The title Entropvisions is in homage to my mother, the poet and art critic, Harriet Zinnes. In 1990 New Directions published a collection of her poems titled Entropisms, a word she made-up combining entropy - the tendency toward disorder - and tropism - the growth towards or away from a stimulus. Similarly, my short reviews combine entropy and tropism by suggesting growth towards a vision of art from the chaos of the art world. Through the back door, my title also pays homage to my physicist father, Irving Zinnes, whose long discussions with my mom got her thinking about entropy and tropism in the first place.

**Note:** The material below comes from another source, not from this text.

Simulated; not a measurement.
{"formula": "RbLaNb2O7", "space_group": "P4/mmm", "property": "refractive index and optical absorption", "method": {"name": "r²SCAN by independent particles, moved to HSE06's gap, without excitons, local fields, phonons or spin–orbit coupling", "program": "dft", "known_error": "In our tests on 54 crystals with direct gaps over 1.2 eV, it missed the refractive index measured below the gap by 3% on average, while Abbe numbers were about a quarter too high, and absorption near the edge was often only half the measured."}, "notes": ["r²SCAN misplaces the f levels of La, so the transitions from or to them are unreliable.", "The onsets share the error of HSE06's gap. In our tests on 25 oxides of early transition metals to which it gave 2 to 4 eV, HSE06 missed the measured gap, mostly an edge of absorption, by 0.4 eV on average, and was usually too wide.", "The remaining notes are on the crystal's structure and ground state.", "The gap in r²SCAN is typically 20 to 30% too narrow, by our tests."], "caution": "The crystal's structure or ground state is in some doubt; see the notes after the results.", "values": {"refractive_index_at_long_wavelengths": 2.02, "electronic_permittivity": 4.07, "refractive_index_at_589_nm": 2.07, "refractive_index_at_589_nm_by_polarisation": {"across c": 2.05, "along c": 2.09}, "birefringence_at_long_wavelengths": 0.038, "birefringence_at_589_nm": 0.032, "abbe_number": 30, "onset_of_direct_absorption_at_1_per_μm_eV": 4.33, "onset_above_band_gap_eV": 1.26, "onset_of_direct_absorption_at_10_per_μm_eV": 5.12, "direct_absorption_at_589_nm_per_μm": 0, "efficiency_of_an_ideal_solar_cell_0.5_μm_thick_by_direct_absorption_percent": 0.2}, "structure": {"cell": {"a": 3.881, "c": 11.188}, "sites": [["Rb", "1a", 0, 0, 0], ["La", "1b", 0, 0, 0.5], ["Nb", "2h", 0.5, 0.5, 0.2949], ["O", "1d", 0.5, 0.5, 0.5], ["O", "2h", 0.5, 0.5, 0.1364], ["O", "4i", 0, 0.5, 0.3336]], "relaxed_in": "r²SCAN", "starting_structure": "a calculated one from the Alexandria database"}, "ground_state": {"method": "r²SCAN", "program": "dft", "energy_above_hull_meV_per_atom": 20, "magnetic_order": "none"}, "notes_on_the_results": {"notes": ["Every transition is moved up by 1.01 eV, which makes the least direct gap 3.34 eV, as in HSE06. The band gap in HSE06 is 3.08 eV, and without phonons nothing is absorbed between the two.", "The transition across r²SCAN's least direct gap, at Γ, is weak: its Kane energy 2|p|²/m is 0.04 eV, as a mean over polarisations (0.05 across c and 0.00 along c). That is summed over the 3 transitions within about 0.03 eV of the lowest. The first transition at that point whose mean Kane energy is 1 eV or more lies 1.01 eV higher.", "Direct absorption that is under 1 per μm, but can still matter in a thick piece, begins at the least direct gap of 3.34 eV.", "Some polarisation reaches 1 per μm at 4.33 eV, and at 5.43 eV all of them do, a spread of 1.11 eV. By axis, it is first reached at 4.33 eV across c and 5.43 eV along c.", "Up to 10 eV, the mean ε₂, smoothed by 0.1 eV, has a peak of 6.6 at 7.5 eV.", "Sunlight (AM1.5G) offers 1.5 mA/cm² above the band gap of 3.08 eV, of which a film 500 nm thick on a mirror, with no reflection at its front, absorbs 0.1 by direct transitions. With only the radiative loss of a perfect absorber with that gap, a film's efficiency would be 0.2%.", "The remaining notes are on the crystal's structure and ground state.", "Another structure of this formula, one from the Materials Project in space group Imma, lies 9 meV per atom below the crystal."]}, "run_times": {"this_property": ["HSE06 single point with band energies (11 atoms, 50 k-points, bands at 5 k-points): 6 s on 16 vCPUs (AMD EPYC).", "r²SCAN single point with independent-particle optics (11 atoms, 100 k-points, 50-point k-mesh for the optics, 102 bands, k·p interpolation between the k-points): 22 s on 4 vCPUs (AMD EPYC).", "r²SCAN single point with independent-particle optics (11 atoms, 100 k-points, 1 k-point for the optics, 39 empty bands): 5 s on 4 vCPUs (AMD EPYC).", "Together these used 3.4 vCPU-minutes."]}}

Mary Flinn at Equity Gallery
2024.4.20
A visit to Mary Flinn’s exhibition, on view at Equity Gallery through May 4, is a visit to a magical world of adult fairies and ethereally unnameable stories of grace, love and generosity. Immersed in the glowing color of the gods, nymph-like figures, sometimes of substance but often ephemeral, live in a state of becoming, suggestions of the tiny miracles of nature that hide between the blades of grass below our feet or the leaves above. With subtle references to classical archetypes, Mary blends the ancient spiritual traditions of Hinduism, Middle-Eastern mythologies, and early Christianity with her own contemporary responses to an inner life to create glorious paintings of the rhythms of nature, and the colors of dreams. Even the painting frames partake in this cultural symbolism and flow of light, as some frames are made with an embossing technique modeled after the Indian Mysore style of painting, a technique that involves creating raised buttons out of a gesso-type paste and then coating the surfaces with gold leaf. With other paintings, wooden frames, such as those around the triptychs, both separate and unify the panels, much as Christian altar supports do. But not only do the frames make these oil paintings multi-media, as glitter and delicate lace are sometimes embedded in their surfaces, enhancing the already shimmering color that is part of their undulation of air, light, being and non-being. These are instinctively-made paintings, where allusive forms seem to emerge from the unconscious connection to another world, a world more real than reality, a world of the creative passions of the imagination.